**Directions for this task:** Of all the lines in the records below, copy only those that contain the string "bulk".

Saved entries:
*** Begin section ***
Computed values

formula  space group  system  method  remark  result  expt.
MgZn2P2  P-3m1  -  r²SCAN  -  lattice parameter a 3.920 Å; c-axis lattice parameter 6.488 Å; calculated density 4.174 g/cm³; average distance from each atom to its closest neighbor 2.473 Å  -
Hf2MoSiC4  P3m1  -  r²SCAN  -  enthalpy of formation -0.08 eV/atom  -
Sc2Al3Ge  R-3m  -  MACE-MPA-0 (machine-learned potential)  -  bulk elastic modulus 95 GPa  -
Ca2Pd3Ag  R-3m  -  r2SCAN+SOC  -  enthalpy of formation -0.62 eV/atom  -
KNaPb2Br6  R3  -  r²SCAN  -  enthalpy of formation -1.50 eV/atom  -
PtAu5  Cmmm  -  HSE06  -  atomic volume 17.1 Å3/atom  -
Zn2IBr3  P-4m2  -  MACE-MPA-0 (machine-learned potential)  -  atomic volume 28.0 Å3/atom  -
stannite Cu2CdGeTe4  -  at the lattice parameters of Cu2ZnGeTe4  r²SCAN  without LO-TO splitting  highest phonon wavenumber at q = 0 (without LO–TO splitting) 239 cm-1  -
SrHg2Si2  I4/mmm  -  r²SCAN  without LO-TO splitting  highest phonon wavenumber at q = 0 (without LO–TO splitting) 214 cm-1  -
Cs2NaTaSe4  I-42m  -  vdW-DF3-opt1  -  theoretical direct band gap 1.994 eV  -
Cd3Hg2Te5  R3m  -  r²SCAN  -  frequency of the lowest Γ-point optical mode (negative values denote imaginary frequencies) 16.67 cm-1  -
GeIn2S2Te2  R3m  at the lattice parameters of SnIn2S2Te2  HISS  -  theoretical band-gap energy 0.00 eV  -
NbPd2Al  P4/mmm  -  GGA-PBEsol  -  average DOS within approximately ±0.4 eV of the Fermi level 0.598 states/eV per atom  -
MgHgZn2S4  R3m  (0001) plane strained biaxially by +1.2%  LDA  -  atomic volume 21.3 Å3/atom  -
In2Ga3P2As3  Imm2  -1% biaxial strain in the (001) plane  PET-MAD-S 1.6 (machine-learned potential)  -  frequency of the lowest Γ-point optical mode (negative values denote imaginary frequencies) 50.54 cm-1  -
Sn7GeAs8Se8  P2  at 3 GPa  rVV10  -  frequency of the lowest Γ-point optical mode (negative values denote imaginary frequencies) 23.76 cm-1  -
La2TiNbGe2  P-4m2  (001) plane strained biaxially by +1%  MACE-MPA-0 (machine-learned potential)  -  frequency of the lowest Γ-point optical mode (negative values denote imaginary frequencies) 63.13 cm-1  -
Sc2HfSe4  Cmmm  -  SevenNet-0 (machine-learned potential)  -  bulk elastic modulus 57 GPa  -
Sr2CaIn3Bi6  C2/m  +1.5% [001]/[010] shear strain  r²SCAN  -  average distance from each atom to its closest neighbor 3.384 Å; minimum distance from Sr to its nearest neighbors 3.500 Å; longest Sr–neighbour distance in the first coordination sphere 3.620 Å  -
Pt3Al  Pm-3m  +1.6% (110) biaxial strain, out-of-plane dimension fixed  HISS+SOC  without LO-TO splitting  highest phonon wavenumber at q = 0 (without LO–TO splitting) 208 cm-1  -
thortveitite-type Sc2Ge2O7  C2/m  -  GGA-PBEsol  without LO-TO splitting  highest phonon wavenumber at q = 0 (without LO–TO splitting) 993 cm-1  -
BaTeSe2  P4mm  -  r²SCAN  -  enthalpy of formation -1.22 eV/atom  -
HfTiO4  I41md  -  HSE06  -  atomic volume 11.4 Å3/atom  -
gamma-TeO2  P212121  -3.6% uniaxial strain along [100], other dimensions held  GGA-PBEsol  without LO-TO splitting  highest phonon wavenumber at q = 0 (without LO–TO splitting) 779 cm-1  TeO2 (P41212): highest zone-centre phonon 786 cm⁻¹ (at 85 K, by Raman scattering, on a single crystal)
zincblende gallium(III) nitride  -  -  r²SCAN  -  lattice parameter a 4.498 Å; calculated density 6.112 g/cm³; average distance from each atom to its closest neighbor 1.948 Å; minimum distance from N to its nearest neighbors 1.948 Å; longest N–neighbour distance in the first coordination sphere 1.948 Å  a = 4.5 Å (zincblende, 298 K), density 6.095 g/cm³ (zincblende)
Mg3ZnSeTe3  R3m  -  HSE06  -  theoretical band-gap energy 2.39 eV  -
AgGa4AlSe8  P-42m  -  HSE06  -  me* 0.18 mₑ  -
hexagonal-diamond germanium  -  uniaxially strained by -2% along [1-100]  rSCAN  -  E(ε) − E(0) 3.894 meV per atom; uniaxial stress (+ tensile, − compressive) -2.709 GPa  -
GdPd2In  Fm-3m  -  r²SCAN  -  atomic volume 19.6 Å3/atom  volume 19.27 Å³/atom (diffraction)
purple plague (AuAl2)  Fm-3m  -  HSE06  -  average DOS within approximately ±0.2 eV of the Fermi level 0.265 states/eV per atom; Fermi-surface average of vF 12.53 10⁵ m/s  -
Zn2GeO4 (zinc germanate)  Imma  -  MACE-MPA-0 (machine-learned potential)  -  enthalpy of formation -1.64 eV/atom  -
In3Ga2Al2As7  I-4m2  -  HSE06  -  theoretical band-gap energy 1.11 eV  -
*** End section ***
**Solution to the exercise:**
Sc2Al3Ge  R-3m  -  MACE-MPA-0 (machine-learned potential)  -  bulk elastic modulus 95 GPa  -
Sc2HfSe4  Cmmm  -  SevenNet-0 (machine-learned potential)  -  bulk elastic modulus 57 GPa  -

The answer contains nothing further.